═══ SELECTED PASSAGE

The RTL and Tree/Gimple level representations will have a consistent view
that still won't match up with the way the architecture thinks of lanes and
elements. On our big-endian systems, the lowest address in memory gets loaded
to the highest numbered lane in register. GCC thinks of the lowest address
in memory as the lowest element in its vectors, which makes sense, but causes
a mismatch. So when GCC wants bits 0-32 of a V4SI vector extracted it really
means it wants what would be array element 0, so we need to map that to
extract bits 94-127 from the register.

This is all just back-end magic to keep the mid-end endianness agnostic.

There will, of course, be some patterns we'll have to clean up after we fix
tree-vect*.c, but this fundamental mismatch of lane numbering won't change.

══════

PROBLEM DESCRIPTION: According to the passage on GCC and big-endian lane numbering, which lane in register does the lowest address in memory get loaded to on the big-endian systems? Please answer in a few words.

═══ EXTRACTED DATA

Computed values

Task: estimate the SevenNet-l3i5 (machine-learned potential) result for η-AuSn4 (space group Ccce) (+1.6% biaxial strain in (010), no Poisson relaxation) (remark: without LO-TO splitting).
Answer: highest phonon wavenumber at q = 0 (without LO–TO splitting) 110 cm⁻¹

Q: What does PBEsol+D3(BJ) give for LiTlS2 (space group P-4m2)?
A: The formation energy from the elements is -0.73 eV per atom.

Task: estimate the HSE06+D3(BJ) result for AuAsTe (space group Cm).
Answer: formation energy from the elements 0.05 eV per atom

Q: What does r2SCAN give for Fr2CuAgTiTe4 (space group C222)?
A: The minimum optical phonon frequency ω_min at the Γ point (imaginary modes negative) is 27.27 cm⁻¹.

Task: estimate the GFN1-xTB (tight binding) result for 3R-MoSSe (+0.75% biaxial strain parallel to (0001)) (remark: doubtful: it relaxed to a cell whose proportions differ from the given one's by over 8%).
Answer: volume 19.0 Å³ per atom

Q: What does r2SCAN give for Pb4Zn2Se3Te3 (space group Cm)?
A: The calculated bandgap energy is 0.69 eV.

Task: estimate the MS-B86bl result for Cd5Al3 (space group P4/mmm).
Answer: volume 20.0 Å³ per atom

Q: What does r2SCAN give for Ag4Br3I (space group Pm-3m)?
A: The formation energy from the elements is -0.50 eV per atom.

Q: What does evGW0@r2SCAN give for ScVO4 (space group C2/m)?
A: The calculated smallest valence-to-conduction band gap at the same k-point is 4.719 eV.
As measured, ScVO4 (I41/amd) has an optical gap of 3.49 eV (77 K, lowest band of the luminescence excitation spectrum).

Task: estimate the PBEsol result for TaNbNi2Ga2 (space group P-4m2).
Answer: volume 15.3 Å³ per atom

Q: What does PET-MAD-S 1.6 (machine-learned potential) give for Nb4TiMo3 (space group P4/mmm)?
A: The Hill-averaged shear modulus G_H is 50.54 GPa, the Young's modulus (Voigt–Reuss–Hill average) is 134.9 GPa, the c11 is 240.8 GPa, the c12 is 83.95 GPa, the c13 is 94.59 GPa and the c33 is 199.8 GPa.

Q: What does HSE06 give for PtCu3 (space group Pm-3m) (+1% uniaxial strain along [110]) (remark: without LO-TO splitting)?
A: The highest phonon wavenumber at q = 0 (without LO–TO splitting) is 224 cm⁻¹.

Q: What does evGW0@r2SCAN give for CdZn3Se4 (space group R3m) (+2.4% biaxial strain in the (11-20) plane)?
A: The calculated bandgap energy is 1.81 eV.
In the lab, CdZn3Se4 (alloy, F-43m) shows a band gap of 2.46 eV (film, 15 K, photoluminescence).

Q: What does HSE06 give for CuGaSeTe (space group I212121) (+2.4% biaxial strain parallel to (100))?
A: The volume is 25.3 Å³ per atom.

Task: estimate the HISS result for Cs3LaSc2S6 (space group Cm) (remark: doubtful).
Answer: directionally averaged hole effective mass (harmonic mean) 0.739 m₀

Task: estimate the r2SCAN result for Rb2NiBr5 (space group I4mm) (on the lattice of Cs2NiBr5).
Answer: minimum optical phonon frequency ω_min at the Γ point (imaginary modes negative) 24.04 cm⁻¹

Q: What does EAM (force field) give for NiAgCu3 (space group Imm2) (+3% biaxial strain in (001), no Poisson relaxation) (remark: without LO-TO splitting)?
A: The highest phonon wavenumber at q = 0 (without LO–TO splitting) is 229 cm⁻¹.

Task: estimate the PBEsol result for W4MoAl (space group P4/mmm).
Answer: formation energy from the elements 0.10 eV per atom

Task: estimate the PBEsol result for ZnCd2O3 (space group Cmc21).
Answer: volume 14.5 Å³ per atom

Task: estimate the LDA result for wurtzite ZnTe (space group P63mc) (+2.4% biaxial strain in the (0001) plane, other dimensions held).
Answer: strain-induced change in total energy 12.09 meV/atom and average of the two in-plane principal stresses (tension taken as positive) 2.889 GPa

Q: What does PET-OMAD-S (machine-learned potential) give for Cd2HgZnTe4 (space group Amm2)?
A: The minimum optical phonon frequency ω_min at the Γ point (imaginary modes negative) is 17.22 cm⁻¹, the average lattice thermal conductivity at 300 K is 1.455 W/(m·K) and the direction-averaged lattice contribution to the thermal conductivity at 300 K with every element isotopically pure is 1.466 W/(m·K).

Task: estimate the PET-OMat-S (machine-learned potential) result for HfPdTe4 (space group P-3m1).
Answer: c44 7.99 GPa, Poisson's ratio (Voigt–Reuss–Hill average) 0.268, polycrystalline longitudinal elastic wave velocity v_l 2.307 km/s, polycrystalline transverse sound velocity 1.300 km/s and Debye temperature from elastic constants 140.1 K

Q: What does DD-RSH-CAM give for K3ClBr2 (space group P-3m1) (0.5 GPa)?
A: The calculated bandgap energy is 8.04 eV.

Q: What does rVV10+U give for cubic perovskite CaFeO3 (remark: without LO-TO splitting)?
A: The highest phonon wavenumber at q = 0 (without LO–TO splitting) is 584 cm⁻¹.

══════

REPLY TO THE TASK: The highest numbered lane.